WORK TO BE COMPLETED: According to the patent claims on castout processing, to which computer system does the code in claim 16 assign structure castout ownership?

(DOCUMENT SECTION Opens)

14. The computer program product of claim 13, wherein said computer readable program code means for passing castout lock for the dataset in the primary state to said second computer system having castout lock for the dataset in said backup state further comprises:

computer readable program code means for enabling a computer to notify said second computer system having castout lock for the dataset in said backup state that castout lock in said primary state is available; and

computer readable program code means for enabling a computer to pass castout lock for the dataset in said primary state to said notified second computer system.

15. The computer program product of claim 13, wherein said computer readable program code means further comprises computer readable program code means for enabling a computer to cast out the dataset and fold the castout process if no system has castout lock for the dataset in said backup state.

16. The computer program product of claim 13, wherein said computer readable program code means further comprises:

computer readable program code means for enabling a computer to assign structure castout ownership to a third computer system;

computer readable program code means for enabling a computer to compile a list of datasets having dirty data; and

computer readable program code means for enabling a computer to notify owners of said dirty datasets to execute a castout process for said datasets thereof.

17. A computer program product for use with a computer system, the computer system comprising:

a plurality of processors;

data storage means common to said processors for storing datasets shared among said plurality of processors; and

cache means common to said processors for updating said datasets for said plurality of processors,

wherein each said processor having an update interest in a changed dataset has a castout process for transmitting said changed dataset from said cache means to said data storage means and deleting an entry for said dataset from said cache means, said computer program product comprising:

a computer usable medium having computer readable program code means embodied in said medium for distributing a castout process among a plurality of systems, said computer readable program code means comprising:

computer readable program code means for enabling a computer to assign a first of said plurality of processors a primary interest in casting out a changed dataset, wherein said first system maintains primary responsibility for performing said castout process; and

computer readable program code means for enabling a computer to assign a second of said plurality of processors a backup interest in casting out a changed dataset, wherein said second system is provided primary responsibility for performing said castout process if said first system fails,

wherein said first of said plurality of processors gives said second of said plurality of processors an opportunity to accept or decline said primary interest in casting out said changed dataset and passes said primary interest thereto if said second of said plurality of processors accepts said primary interest.

(DOCUMENT SECTION Closes)
(MATERIAL PROVIDED Opens)

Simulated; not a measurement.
{"formula": "AgCrS2", "space_group": "R-3m", "property": "orbital make-up of the electronic states", "method": {"name": "r²SCAN, with Löwdin's projections of the states", "program": "our DFT code", "known_error": "In our tests on 61 crystals, our DFT code and VASP agreed within 0.05 eV on a centre and 1 point on a share nine times in ten, but another choice of orbitals often changes a share by 10 to 60% of itself, and typically moves a centre by 0.1 eV, or by 0.3 for an early metal's d and 0.7 for a metal's p."}, "notes": ["Our DFT code projects the states on free atoms' orbitals, made orthogonal by Löwdin's method, and our own script averages over energy, so counts and shares are approximate.", "A shell's centre is the mean energy of the middle 80% of its filled states, over all its element's atoms, and its marks are the means around their 10% and 90% points. Its count includes its share of the bonds, so a formally empty shell has one too.", "Energies are from the valence-band top, and states are counted down to −12 eV, or −17 for Cr 3d and S 3p. A shell may have gaps between its marks, so its centre is a mean and needn't be a level. Weight in a distant band can pull a mark far out, and the centre too.", "The shares of the highest filled and the lowest empty state are means over any states that are degenerate with them. Those within 0.3 eV can differ, since a flatter band nearby can outweigh that state.", "The rest of the states lies in shells that aren't named, such as most elements' outer s, or in no orbital, as between the atoms. Most metals' empty p shells aren't projected on, so their neighbours' counts and shares take in part of that weight.", "The remaining notes are on the crystal's structure and ground state.", "r²SCAN can choose the wrong magnetic order, or give one to a crystal that really has none."], "caution": "The crystal's structure or ground state is in some doubt; see the notes after the results.", "values": {"filled_shells": {"Ag 4d": {"electrons_per_atom": 9.8, "centre_eV": -3.77, "lower_mark_eV": -5.0, "upper_mark_eV": -2.5}, "Cr 3d": {"electrons_per_atom": 4.7, "centre_eV": -2.16, "lower_mark_eV": -5.5, "upper_mark_eV": -0.7}, "S 3p": {"electrons_per_atom": 4.7, "centre_eV": -3.12, "lower_mark_eV": -5.5, "upper_mark_eV": -1.0}}, "shares_within_0.3_eV_of_the_valence_band_top_percent": {"S 3p": 75, "Cr 3d": 19, "Ag 4d": 4, "the rest": 2}, "shares_within_0.3_eV_of_the_conduction_band_bottom_percent": {"Cr 3d": 51, "S 3p": 14, "Ag 4d": 2, "the rest": 33}, "shares_of_the_highest_filled_state_percent": {"S 3p": 92, "Ag 4d": 6, "the rest": 1}, "shares_of_the_lowest_empty_state_percent": {"Cr 3d": 54, "S 3p": 8, "Ag 4d": 2, "the rest": 35}}, "structure": {"cell": {"a": 3.528, "c": 21.802}, "sites": [["Ag", "3a", 0, 0, 0], ["Cr", "3b", 0, 0, 0.5], ["S", "6c", 0, 0, 0.1083]], "relaxed_in": "r²SCAN", "starting_structure": "a calculated one from the Alexandria database"}, "ground_state": {"method": "r²SCAN", "program": "our DFT code", "energy_above_hull_meV_per_atom": 0, "magnetic_order": "antiferromagnetic"}, "notes_on_the_results": {"notes": ["The remaining notes are on the crystal's structure and ground state.", "Without a U, the gap in r²SCAN of a compound with moments on an open d shell can be several times too narrow."]}, "run_times": {"this_property": ["Our DFT code, r²SCAN single point with density of states (8 atoms, 8×8×8 k-mesh, 18×18×18 k-mesh for the density of states, spin-polarised): 48 s on 16 vCPUs (AMD EPYC)."]}}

(MATERIAL PROVIDED Closes)

RESULT OF THE EXERCISE: A third computer system.